Your task. Check the three statements here against the review of the Pedego electric bike, answering yes or no for each and quoting the words that decide it: (a) the battery pack's rear light can work while the motor and display are off; (b) the bike is sold in four colors; (c) the limited warranty lasts five years.

Document segment.
•••

- One of the original, most proven, cruiser style electric bikes. With a lower price point, larger dealer network, and the addition of pedal assist in recent years... this ebike stands out from the crowd. Available in two frame styles (step-thru and high-step) two wheel sizes (24" and 26") and three colors (Coral, Blue, or Red).
- Beautiful aesthetic with premium paint on the frame, fork, chain cover, and even the rims! Whitewalled tires set off the white branding accents on the frame and improve safety by reflecting more light from the side. The battery pack has a 3-LED rear light built in that can operate even if the motor and display are turned off. The bike is pre-wired for an optional headlight too.
- Large 180mm mechanical disc brakes provide good stopping power, and the brake levers send a cutoff signal to the motor whenever they are pulled. Great 7-speed drivetrain with a wider 12 to 32 tooth cassette provides easier starts and climbing, the Shimano Acera derailleur is two steps up from the base and tends to be very reliable. Oversized thumb shifter is intuitive and easy to operate with gloves.
- Reliable Dapu planetary geared hub motor and Samsung battery pack. Optional battery capacity upgrade, matching fenders, suspension seatpost, puncture resistant tires, side mirrors, and more. Industry-leading five year limited warranty. Upgrade path to Interceptor with hydraulic disc brakes and even larger battery options. Trade-offs include rear heavy design, limited suspension, and center mount kickstand.
This review was provided for free, but Pedego Glendale Peoria supplied a temporary demo bike for me to test. My goal is to be transparent and unbiased with you, this video and writeup are not meant to be an endorsement of Pedego products. I welcome your corrections, additions, and feedback in the comments below, and the Pedego electric bike forums.
- Pedego dates all the way back to 2007, when the founders began converting traditional beach cruiser bicycles into electric bikes by adding motors and battery packs. They maintain the fun vintage styles but have refined the offering year over year since I began reviewing them in 2013! The Comfort Cruiser was actually the first ebike I ever covered from them, and you can see that review here for comparison.

•••

Data segment.

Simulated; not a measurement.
{"material": "amorphous SiO₂/largely crystalline HfO₂ with an oxide layer of 50% Bi and 50% Zr", "family": "dipole layers between amorphous silica and largely crystalline hafnia", "design": {"dopant": "Bi", "codopant": "Zr", "share": 50}, "added_cations_1e14_per_cm2": {"Bi": 3.63, "Zr": 3.63}, "method": "Learned potentials made this structure. NEP89 quenched the two films, and PET-MAD relaxed them, and then, with every mass set to 25 u, melted the middle of the stack at 5000 K, held it at 3200 K for 4.5 ps, cooled it to 1400 K in 9 ps and then to 100 K, and relaxed it. r²SCAN at 500 eV (PAW, Γ point, dipole correction) then relaxed it for up to 12 steps, towards 0.12 eV/Å. Atoms tagged 0 stayed where the potentials put them, and those tagged 2 moved as one body. The undoped stacks' and crystalline oxides' values were calculated beforehand in the DFT code, with the same PAW files. A threshold shift is the vacuum step of a blank, which is the same stack with a layer of HfO₂, less this stack's.", "check_against_measurements": "This method missed its check: for six elements, differences between mean shifts were 0.32 V off, where 0.25 was allowed and predicting no change gives 0.44. That supports a large change's direction, and not its size. The other quantities are unchecked. No measured shift was compared for Bi. No measured shift was compared for Zr.", "limits": "There is no silicon channel, gate metal or fixed charge, and the layer was put at the interface by hand. The potentials have no explicit long-range electrostatics. PET-MAD's energies favour large dipoles more than r²SCAN's do, so it probably exaggerates differences between layers. The slab's free faces can set its gap. The melt's height is fixed by an assumed volume for each oxide, which the added thickness mostly repeats.", "note": "This is one small glass. Its step scatters from glass to glass by 0.6 to 1.2 V, depending on the layer, so only the mean of many is a prediction. A state's shares are as the DFT code divides it among the atoms, and another division would give other shares.", "zero_of_the_shifts": "The blank only adds HfO₂ to HfO₂, which should shift nothing, yet its vacuum step lies 0.26 ± 0.05 V from that of the stack with no layer, for an unknown cause. So the zero of these shifts is unsure by about that much, and those from the blank were mostly more negative than the measured ones.", "threshold_shift_of_all_cells_V": {"mean": -0.333, "standard_error": 0.068, "cells": 127, "mean_from_the_stack_with_no_layer": -0.069}, "r2SCAN": {"vacuum_step_hafnia_less_silica_eV": -2.339, "slab_gap_eV": 3.497, "highest_filled_state_shares": {"O": 0.88, "Si": 0.02, "Hf": 0.01, "Bi": 0.08, "Zr": 0.01}, "lowest_empty_state_shares": {"O": 0.44, "Si": 0.0, "Hf": 0.1, "Bi": 0.46, "Zr": 0.01}, "threshold_shift_V": 1.332, "largest_force_left_eV_per_angstrom": 0.112, "dopants": {"Bi": {"effective_coordination_number": 3.9, "oxygen_bond_angstrom": 2.194, "share_of_its_oxygens_on_Si": 0.13, "share_of_its_oxygens_on_Hf": 0.87}, "Zr": {"effective_coordination_number": 4.91, "oxygen_bond_angstrom": 2.055, "share_of_its_oxygens_on_Si": 0.33, "share_of_its_oxygens_on_Hf": 0.61}}, "Si_O_Si_bridges": 44, "oxygens_on_one_Si": 8, "O_O_bonds": 0}, "structure_from_the_learned_potentials": {"cell_angstrom": [10.5, 10.5, 30.0], "elements": "O Si O Si O O O O O O Si O Si O O O O Si O Si O O O Si O O Si O O O O Si Si Si O O Si O Si O O O O O O O Si Si Si O Si O Si Si O Si O O O O Si O Si Si O O O O O O Si O O Hf O O Hf Hf Hf Hf O Hf O O Hf O Hf Hf Hf Hf O Hf O O O Hf O O Hf Hf O O O O O O O O O O O Hf Hf O O O O O Hf O Hf Hf O Hf Hf O O O Hf O O O O O O O Hf O O O O O O O Bi Bi O O Zr O O Zr O Bi O O Bi O O O O Zr O Zr O O", "tags": "0111001110100100101001000110011000001110001100011101000001111011111110112112122221121222211112211221122221221212112122212112111222211211111212111111111111111111111111", "positions_angstrom": [[3.092, 1.121, 7.859], [0.077, 8.711, 11.703], [5.541, 5.83, 9.484], [6.049, 8.433, 11.249], [2.183, 6.984, 6.068], [3.866, 6.94, 8.108], [1.556, 2.1, 9.999], [10.257, 8.239, 10.162], [4.381, 1.353, 10.47], [9.058, 6.115, 8.777], [3.522, 0.007, 10.88], [5.565, 9.463, 7.7], [1.804, 0.98, 8.824], [0.057, 5.702, 10.715], [3.583, 2.873, 6.045], [0.832, 9.074, 6.706], [9.056, 2.123, 10.817], [8.568, 6.41, 7.266], [2.391, 10.196, 9.722], [7.041, 9.083, 8.262], [3.903, 4.361, 8.342], [9.821, 7.506, 12.59], [1.005, 6.893, 8.379], [4.42, 4.039, 6.828], [9.868, 6.897, 6.377], [6.663, 9.056, 12.588], [5.428, 2.386, 11.172], [9.535, 0.22, 5.698], [8.294, 2.97, 8.327], [0.439, 2.061, 12.482], [4.482, 9.16, 11.168], [8.001, 0.454, 6.231], [0.483, 0.132, 6.433], [3.167, 1.306, 6.254], [6.786, 10.088, 5.493], [8.024, 4.979, 6.644], [2.669, 5.168, 12.006], [6.271, 6.777, 11.569], [8.467, 4.896, 14.364], [7.524, 7.674, 7.508], [7.779, 2.079, 6.052], [0.487, 0.898, 7.88], [6.851, 8.835, 9.866], [7.831, 3.446, 14.605], [7.997, 10.326, 7.76], [5.934, 3.531, 7.034], [3.774, 6.914, 6.464], [7.994, 2.981, 9.944], [1.822, 2.122, 11.638], [2.642, 0.76, 12.067], [7.532, 3.424, 6.976], [3.679, 6.09, 12.843], [3.947, 5.738, 9.215], [5.308, 9.598, 6.104], [4.627, 8.132, 5.752], [0.841, 7.464, 6.855], [4.285, 0.281, 5.686], [6.624, 2.166, 10.12], [5.695, 1.894, 12.684], [9.981, 10.202, 11.806], [9.555, 1.258, 12.137], [4.343, 5.45, 6.0], [10.354, 6.752, 9.513], [6.25, 5.289, 10.817], [7.66, 4.51, 10.505], [2.576, 3.533, 12.023], [5.264, 4.046, 11.33], [2.898, 5.674, 10.44], [3.299, 1.305, 16.871], [1.712, 0.873, 5.621], [10.258, 5.942, 12.293], [7.337, 6.037, 14.505], [3.857, 3.116, 22.5], [6.784, 8.291, 18.666], [9.796, 5.213, 15.284], [9.058, 8.362, 24.455], [4.145, 10.116, 16.024], [10.354, 3.111, 24.083], [2.443, 8.364, 22.982], [5.106, 3.112, 24.085], [6.578, 10.112, 22.693], [6.599, 4.935, 19.072], [8.08, 8.441, 20.752], [9.107, 6.611, 22.497], [1.751, 8.137, 18.409], [9.057, 1.364, 24.455], [10.354, 6.611, 24.083], [10.356, 10.111, 24.084], [7.692, 1.362, 22.979], [4.29, 6.742, 16.477], [3.04, 8.315, 20.701], [4.118, 3.002, 20.431], [9.129, 4.964, 12.848], [9.106, 10.11, 22.498], [3.809, 8.365, 24.458], [9.201, 6.623, 20.341], [4.803, 7.629, 14.736], [3.808, 4.868, 24.459], [2.442, 4.865, 22.983], [3.99, 6.416, 20.452], [8.41, 9.614, 18.302], [0.999, 4.862, 24.505], [3.808, 1.365, 24.458], [9.058, 4.863, 24.456], [1.329, 6.614, 22.694], [5.708, 6.951, 19.682], [9.108, 3.112, 22.497], [6.251, 8.361, 24.503], [5.417, 5.25, 17.432], [6.58, 3.111, 22.694], [2.981, 3.183, 18.772], [5.106, 10.111, 24.084], [1.576, 1.626, 18.068], [8.035, 6.505, 18.738], [6.25, 1.361, 24.506], [3.484, 8.499, 17.232], [1.329, 3.112, 22.696], [1.329, 10.114, 22.695], [7.693, 4.862, 22.98], [0.798, 6.159, 17.73], [2.441, 1.363, 22.983], [1.489, 4.656, 18.985], [5.395, 9.723, 19.129], [7.692, 8.362, 22.98], [3.778, 10.227, 20.319], [2.958, 6.329, 18.734], [2.747, 1.406, 20.898], [3.857, 10.113, 22.499], [5.105, 6.611, 24.083], [6.578, 6.611, 22.692], [3.858, 6.615, 22.499], [0.197, 7.967, 19.877], [8.18, 1.415, 20.736], [1.0, 8.362, 24.507], [7.945, 4.932, 20.887], [0.466, 2.598, 19.542], [9.253, 3.254, 20.351], [6.092, 7.851, 16.933], [2.642, 4.791, 20.84], [1.0, 1.361, 24.507], [2.155, 10.219, 18.948], [6.25, 4.861, 24.505], [5.25, 1.31, 20.554], [5.22, 4.714, 20.582], [9.62, 9.937, 20.255], [9.517, 9.886, 16.432], [8.007, 3.404, 18.832], [1.271, 5.632, 12.872], [6.765, 1.767, 14.289], [3.114, 9.684, 14.514], [1.201, 3.616, 17.158], [1.128, 5.317, 15.955], [5.47, 3.054, 18.695], [6.749, 1.328, 18.998], [2.19, 6.999, 15.314], [3.294, 4.902, 16.055], [6.906, 8.118, 14.506], [5.997, 0.016, 15.341], [0.557, 8.75, 17.026], [8.501, 1.146, 13.344], [5.482, 2.624, 15.671], [2.864, 7.819, 13.644], [1.605, 8.54, 12.219], [4.325, 3.395, 16.921], [10.425, 5.022, 20.205], [10.441, 1.0, 17.229]]}, "structure_after_r2SCAN": {"cell_angstrom": [10.5, 10.5, 30.0], "elements": "O Si O Si O O O O O O Si O Si O O O O Si O Si O O O Si O O Si O O O O Si Si Si O O Si O Si O O O O O O O Si Si Si O Si O Si Si O Si O O O O Si O Si Si O O O O O O Si O O Hf O O Hf Hf Hf Hf O Hf O O Hf O Hf Hf Hf Hf O Hf O O O Hf O O Hf Hf O O O O O O O O O O O Hf Hf O O O O O Hf O Hf Hf O Hf Hf O O O Hf O O O O O O O Hf O O O O O O O Bi Bi O O Zr O O Zr O Bi O O Bi O O O O Zr O Zr O O", "tags": "0111001110100100101001000110011000001110001100011101000001111011111110112112122221121222211112211221122221221212112122212112111222211211111212111111111111111111111111", "positions_angstrom": [[3.092, 1.121, 7.859], [0.165, 8.724, 11.676], [5.53, 5.827, 9.523], [6.129, 8.415, 11.247], [2.183, 6.984, 6.068], [3.866, 6.94, 8.108], [1.604, 2.117, 9.989], [10.265, 8.234, 10.165], [4.47, 1.312, 10.434], [9.058, 6.115, 8.777], [3.566, 0.019, 10.856], [5.565, 9.463, 7.7], [1.804, 0.98, 8.824], [0.125, 5.722, 10.726], [3.583, 2.873, 6.045], [0.832, 9.074, 6.706], [9.146, 2.154, 10.781], [8.568, 6.41, 7.266], [2.416, 10.196, 9.725], [7.041, 9.083, 8.262], [3.903, 4.361, 8.342], [9.938, 7.516, 12.601], [1.005, 6.893, 8.379], [4.42, 4.039, 6.828], [9.868, 6.897, 6.377], [6.806, 9.092, 12.514], [5.519, 2.346, 11.152], [9.535, 0.22, 5.698], [8.294, 2.97, 8.327], [0.544, 2.1, 12.469], [4.489, 9.128, 11.268], [8.001, 0.454, 6.231], [0.483, 0.132, 6.433], [3.167, 1.306, 6.254], [6.786, 10.088, 5.493], [8.024, 4.979, 6.644], [2.709, 5.214, 11.996], [6.357, 6.768, 11.571], [8.648, 4.964, 14.386], [7.524, 7.674, 7.508], [7.779, 2.079, 6.052], [0.487, 0.898, 7.88], [6.854, 8.84, 9.854], [8.203, 3.491, 14.832], [7.997, 10.326, 7.76], [5.934, 3.531, 7.034], [3.774, 6.914, 6.464], [8.045, 2.988, 9.932], [1.916, 2.168, 11.613], [2.72, 0.798, 12.044], [7.532, 3.424, 6.976], [3.692, 6.227, 12.74], [3.947, 5.738, 9.215], [5.308, 9.598, 6.104], [4.627, 8.132, 5.752], [0.841, 7.464, 6.855], [4.285, 0.281, 5.686], [6.695, 2.145, 10.085], [5.871, 1.81, 12.616], [10.088, 10.226, 11.781], [9.676, 1.295, 12.078], [4.343, 5.45, 6.0], [10.36, 6.748, 9.507], [6.284, 5.27, 10.823], [7.699, 4.509, 10.5], [2.679, 3.568, 11.995], [5.333, 4.007, 11.34], [2.876, 5.676, 10.415], [3.591, 1.755, 16.641], [1.712, 0.873, 5.621], [10.327, 5.933, 12.303], [7.405, 5.993, 14.46], [4.277, 3.616, 22.125], [7.06, 8.791, 18.279], [9.964, 5.548, 15.155], [9.478, 8.862, 24.08], [4.528, 10.571, 15.943], [10.774, 3.611, 23.708], [2.863, 8.863, 22.607], [5.526, 3.611, 23.709], [6.998, 10.611, 22.318], [6.932, 5.426, 18.673], [8.433, 8.938, 20.382], [9.527, 7.11, 22.122], [1.945, 8.584, 17.889], [9.477, 1.864, 24.08], [10.774, 7.11, 23.708], [10.776, 10.61, 23.709], [8.111, 1.861, 22.604], [4.495, 7.122, 16.199], [3.422, 8.812, 20.407], [4.478, 3.482, 20.043], [9.179, 4.95, 12.818], [9.526, 10.61, 22.122], [4.228, 8.864, 24.083], [9.513, 7.126, 19.944], [5.166, 7.66, 14.406], [4.228, 5.368, 24.084], [2.862, 5.364, 22.608], [4.305, 6.921, 20.068], [8.7, 10.078, 17.942], [1.419, 5.361, 24.13], [4.228, 1.864, 24.082], [9.478, 5.363, 24.08], [1.749, 7.113, 22.319], [6.032, 7.473, 19.341], [9.528, 3.612, 22.121], [6.671, 8.86, 24.128], [5.681, 5.682, 17.096], [7.0, 3.611, 22.319], [3.294, 3.677, 18.419], [5.526, 10.61, 23.709], [1.862, 2.099, 17.808], [8.334, 7.009, 18.341], [6.67, 1.861, 24.13], [3.75, 8.954, 16.943], [1.749, 3.612, 22.32], [1.749, 10.613, 22.32], [8.113, 5.361, 22.604], [1.093, 6.643, 17.318], [2.861, 1.863, 22.608], [1.819, 5.168, 18.594], [5.64, 10.247, 18.621], [8.111, 8.862, 22.605], [4.084, 10.697, 19.92], [3.261, 6.815, 18.346], [3.101, 1.896, 20.502], [4.277, 10.612, 22.124], [5.525, 7.11, 23.708], [6.998, 7.111, 22.317], [4.278, 7.114, 22.124], [0.516, 8.459, 19.462], [8.542, 1.923, 20.361], [1.42, 8.862, 24.132], [8.29, 5.443, 20.509], [0.804, 3.095, 19.262], [9.584, 3.768, 19.98], [6.315, 8.29, 16.593], [2.997, 5.289, 20.47], [1.42, 1.861, 24.132], [2.397, 10.662, 18.622], [6.67, 5.36, 24.13], [5.602, 1.773, 20.166], [5.557, 5.208, 20.168], [9.975, 10.429, 19.828], [9.723, 10.501, 16.036], [8.332, 3.905, 18.457], [1.303, 5.536, 12.938], [6.974, 1.976, 14.231], [3.78, 9.98, 14.31], [1.457, 4.079, 16.834], [1.387, 5.72, 15.544], [5.805, 3.496, 18.3], [7.109, 1.813, 18.606], [2.518, 7.456, 15.054], [3.512, 5.315, 15.776], [7.262, 8.074, 14.349], [6.458, 0.498, 15.553], [0.755, 9.273, 16.555], [8.674, 1.232, 13.321], [5.516, 3.078, 15.128], [3.3, 8.184, 13.366], [1.708, 8.596, 12.165], [4.584, 3.829, 16.561], [10.748, 5.541, 19.788], [10.692, 1.472, 17.04]]}, "run_times": ["melt and quench of 2 cells with the learned potential PET-MAD, 64 runs (166 atoms): 2,964 to 5,564 s each on 4 vCPUs (AMD EPYC).", "r²SCAN relaxation, 128 runs (166 atoms): 110 to 725 s each on 16 vCPUs (AMD EPYC, Intel Xeon).", "HSE06 single point, 4 runs (166 atoms): 494 to 808 s each on 16 vCPUs (AMD EPYC, Intel Xeon)."]}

•••

Written solution.
(a) Yes: "The battery pack has a 3-LED rear light built in that can operate even if the motor and display are turned off."
(b) No: "three colors (Coral, Blue, or Red)"
(c) Yes: "Industry-leading five year limited warranty."